At 114, the process 102 may include the service provider 108 generating first search results based on the first input data. After the first input data is received at 112 and processed, the service provider 108 may also cause one or more actions to be performed, such as producing search results for display at the user device 106 based on search terms included within the first input data, and may perform such actions by communicating with one or more systems, such as an item catalog 128 over a network 126.
At 116, the process 102 may include displaying, at the user device 106, the first search results. The first search results may be displayed, for example, on a display of the user device 106. The display of the user device 106 may also include one or more interactive filters for filtering the first search results. The item catalog 128 may include listings, descriptions, and information related to various items and products available from the electronic marketplace hosted by the service provider 108.

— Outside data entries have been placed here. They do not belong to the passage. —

| Crystal | Symmetry | Functional | Remark | E_form [eV atom⁻¹] |
|---|---|---|---|---|
| TiPdNiIn intermetallic | F-43m | DFT-r2SCAN | - | -0.46 |
| Nb3Cr | P4/mmm | DFT-HSE06 | - | 0.30 |
| Lu2Mn3NiSn4 intermetallic | C222 | MACE-MPA-0 (machine-learned potential) | - | -0.16 |
| Mo2AlRh intermetallic | I4/mmm | DFT-PBEsol | - | -0.32 |
| HgCdSeTe | I2_12_12_1 | DFT-PBEsol | - | -0.31 |
| Rb2ZrCl6 (rubidium zirconium chloride) | P-3m1 | DFT-PBEsol | - | -2.03 |
| Pd2AuIn intermetallic | P4/mmm | PET-OMat-S (machine-learned potential) | - | -0.44 |
| CaAg3Zn2 | Cmmm | PET-OMAD-S (machine-learned potential) | - | -0.24 |
| Sc3NiAl4 intermetallic | Im-3m | DFT-r2SCAN | doubtful: it includes the strain energy of another functional's geometry | -0.34 |
| GaBi3Se3Te3 | Pm | DFT (LDA) | doubtful: it includes the strain energy of another functional's geometry | -0.23 |
| Nb3CON | Imm2 | DFT-r2SCAN | - | -1.32 |
| PtNiCoAl3 intermetallic | P4mm | MACE-MPA-0 (machine-learned potential) | - | -0.73 |
| RuWP2 | P63/mmc | DFT-r2SCAN | - | -0.44 |
| ordered GeSe0.25Te0.75 | P4/mmm | PET-OMAD-S (machine-learned potential) | - | -0.11 |
| MgCd4S2Se3 | R3m | TM | - | -0.70 |
| Au3Ag2In intermetallic | P-6m2 | BEEF-vdW | - | 0.02 |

At 118, the process 102 may include receiving second input data associated with a voice request. The second input data may be received at the user device 106 via a microphone or other voice interface of a device communicably coupled with the user device 106. The second input data may be processed using a natural language processing algorithm to generate one or more search terms, however, the search terms and/or the language of the second input data may not be explicit with respect to whether the user 110 intends to refine or further filter the first search results displayed at 116 or start a new search.
The second input data may include additional data, for example including contextual data from a contextual store 130. The contextual store 130 may store information related to an environment, a time, a location, data files in use or previously used by the user device 106, or any other related or relevant information that may be useful in providing insight or implicit information to aid in the processing of a voice command that is ambiguous with respect to a particular action or data object. For example, the contextual store 130 may include information relating to a string of searches and refinements, search history, and present information displayed on a screen of the user device 106.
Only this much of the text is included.